Another ranked fighter on this card is JBC ranked fighter Ken Osato (13-2-1, 4), who takes on Retsu Kosaka (9-3, 3) in what looks like a competitive match up on paper and is a rematch of a very competitive 2016 bout. This will be Osato's first bout since his loss to Masaru Sueyoshi in a Japanese Super Featherweight title earlier this year and he'll be looking to bounce back with a win here. Kosaka showed some early promise, going 7-0 (2), but has since gone 2-3 with one of those losses being a razor thin one to Osato back in 2016. Given how close their first bout was this should be a very interesting match up.
A third bout of some interest here will see Tae Soo Kim (6-4, 1) take on Katsunori Imai (6-9-3, 1) in what looks like it could be a pretty competitive bout on paper. We suspect Kim will come out on top but he will certainly be forced to work for it against the normally tough Imai, who's only stoppage loss has come to Takuya Watanabe.
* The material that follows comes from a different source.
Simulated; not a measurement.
{"formula": "Pd3AuTe8", "space_group": "C2/m", "property": "optical response and colour of a metal", "method": {"name": "r²SCAN+rVV10", "program": "dft", "known_error": "In our tests on 21 metals, its reflectance near 633 nm missed the measured one by 4 percentage points in the median, but by 19 to 28 in copper, TiN and AuAl₂, and in an earlier test by 38 in VN."}, "notes": ["The spectrum is that of independent particles, without local fields or spin–orbit coupling. The free electrons' damping isn't calculated, but taken as 0.1 eV. The transitions between bands are smeared by 0.1 eV, and their lifetimes, which would smooth peaks and dips, are left out.", "A reflectance is a flat surface's at normal incidence, and the colour is that of its mirror reflection in daylight. They and ε are means over polarisations. The film is free-standing and has that mean ε, and the sunlight is AM1.5G. The sphere is far smaller than the wavelength, and a value for a range is a mean over photon energy.", "The lowest plasmon is taken as the first energy at which ε₁ rises through zero with an ε₂ under 2, or under 5 if that zero is sharp. The strongest peak of energy loss can lie far higher. Over 8 eV ε₁ often grazes zero, so the plasmon can be many eV wide, and another zero could have counted. Its energy hasn't been tested against measurement."], "structure": {"cell": {"a": 10.281, "b": 8.159, "c": 8.75, "beta": 125.83}, "sites": [["Pd", "2a", 0, 0, 0], ["Pd", "4f", 0.25, 0.25, 0.5], ["Au", "2b", 0, 0.5, 0], ["Te", "4i", 0.0343, 0, 0.3356], ["Te", "4i", 0.4672, 0, 0.6497], ["Te", "8j", 0.2191, 0.2447, 0.1699]], "relaxed_in": "r²SCAN+rVV10", "starting_structure": "a calculated one from the Alexandria database"}, "values": {"unscreened_plasma_energy_of_free_electrons_eV": 5.15, "least_unscreened_plasma_energy_over_polarisations_eV": 4.9, "polarisation_of_plasmon_and_onset": "none, as they are those of the mean ε", "lowest_plasmon_eV": 17.79, "interband_onset_eV": null, "reflectance_percent": {"450 nm": 75, "550 nm": 80, "633 nm": 81, "650 nm": 81}, "permittivity_at_633_nm": {"ε1": -26, "ε2": 19}, "interband_ε2": {"0.5 eV": 101, "0.75 eV": 65, "1 eV": 54, "1.25 eV": 52, "1.5 eV": 44, "2 eV": 17, "3 eV": 5.8, "5 eV": 3.9}, "plasmonic_quality_−ε1/ε2_at_633_nm": 1.4, "colour_CIELAB": {"L*": 92, "a*": -1, "b*": 4, "C*": 4}, "sunlight_absorbed_by_an_opaque_piece_percent": 22, "daylight_through_a_10_nm_film_percent": 22, "width_of_hyperbolic_range_eV": 0.0, "absorption_of_a_small_sphere_in_water_um2_per_um3": {"400 to 700 nm": 14, "700 to 1350 nm": 2.4}, "mean_interband_ε2_from_800_to_2500_nm": 59}, "ground_state": {"method": "r²SCAN+rVV10", "program": "dft", "energy_above_hull_meV_per_atom": 7, "magnetic_order": "none"}, "notes_on_the_results": {"notes": ["The free electrons' plasma energy is 5.15 eV (5.3 at 48° from b, 5.2 at 44° from c and 4.9 at 19° from a). The mean ε₁ first rises through zero at 5.56 eV, but with an ε₂ of 3.7 that is too damped to count as a plasmon. With such a loss a zero counts only if its width is under a fifth of its energy, and this one's width is 4.80 eV. The lowest zero that is sharp, or has little loss, is the plasmon at 17.79 eV.", "Up to 8 eV, the mean ε₂ of the transitions between bands has a local peak of 4.9 at 7.1 eV. It is already over 1 at 0.3 eV, the lowest energy that is looked at, so no onset is given. A clear window, in which it stays under 1 just above the plasmon, is looked for only where the plasmon lies under 5 eV.", "At 633 nm, depending on the polarisation, the reflectance runs from 79 to 82%, a contrast of 3 points.", "Between 0.5 and 5 eV, a small sphere of it in water absorbs with its most prominent peak at 4.37 eV, where its cross-section for each volume is 107 μm² per μm³ and ε is −3.3 + 3.7i for the polarisation that absorbs most. The sphere's plasmon needs ε₁ near −3.5 and a small ε₂.", "From 5.34 eV to 7.02 eV, ε₁ is negative for one polarisation and positive for another, and that is the widest of several such stretches. But to count as hyperbolic it has to be larger in size than ε₂ in both, and no such range is 0.05 eV wide. Within that stretch it comes nearest at 5.64 eV, where ε is −0.87 + 3.4i along a and 0.70 + 3.9i nearly perpendicular to the ab plane.", "The remaining notes are on the crystal's structure and ground state.", "The crystal's relaxation began in space group P-1 with 12 atoms in the primitive cell, and ended within 0.03 Å of the higher symmetry of space group C2/m."]}, "run_times": {"this_property": ["r²SCAN+rVV10 single point with independent-particle optics (12 atoms, 245 k-points, 201 bands, k·p interpolation between the k-points): 3.4 min on 16 vCPUs (Intel Xeon)."]}}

As for the Rookie of the Year card, which will be the Central Japan Rookie of the Year final, there will be 8 bouts, taking place from Light Flyweight to Welterweight.
The Welterweight bout pits real novices against each other, as Atsushi Matsui (1-0, 1) battles against Daisuke Hironaka (1-0, 1). Just to explain how inexperienced these two are they have less than 4 complete rounds of shared experience, with Matsui having just 21 seconds of ring time. We know the Welterweight division, particularly on the local level inside of Japan, is thin but this is really odd, though should be very entertaining.
At the other end of the weight spectrum is a Light Flyweight bout between 19 year old Mammoth Kazunori (5-1, 5) and 23 year old Alex Ota (2-2), who meet for the second time. These two fought last November, with Kazunori stopping Ota in 3 rounds, and since then both men have fought once, scoring a win each. The power edge certainly lies with Kazunori, who has scored 5 wins inside 3 rounds, and 3 inside the opening round, but Ota will have the drive of avenging his loss in what should be a very interesting match up.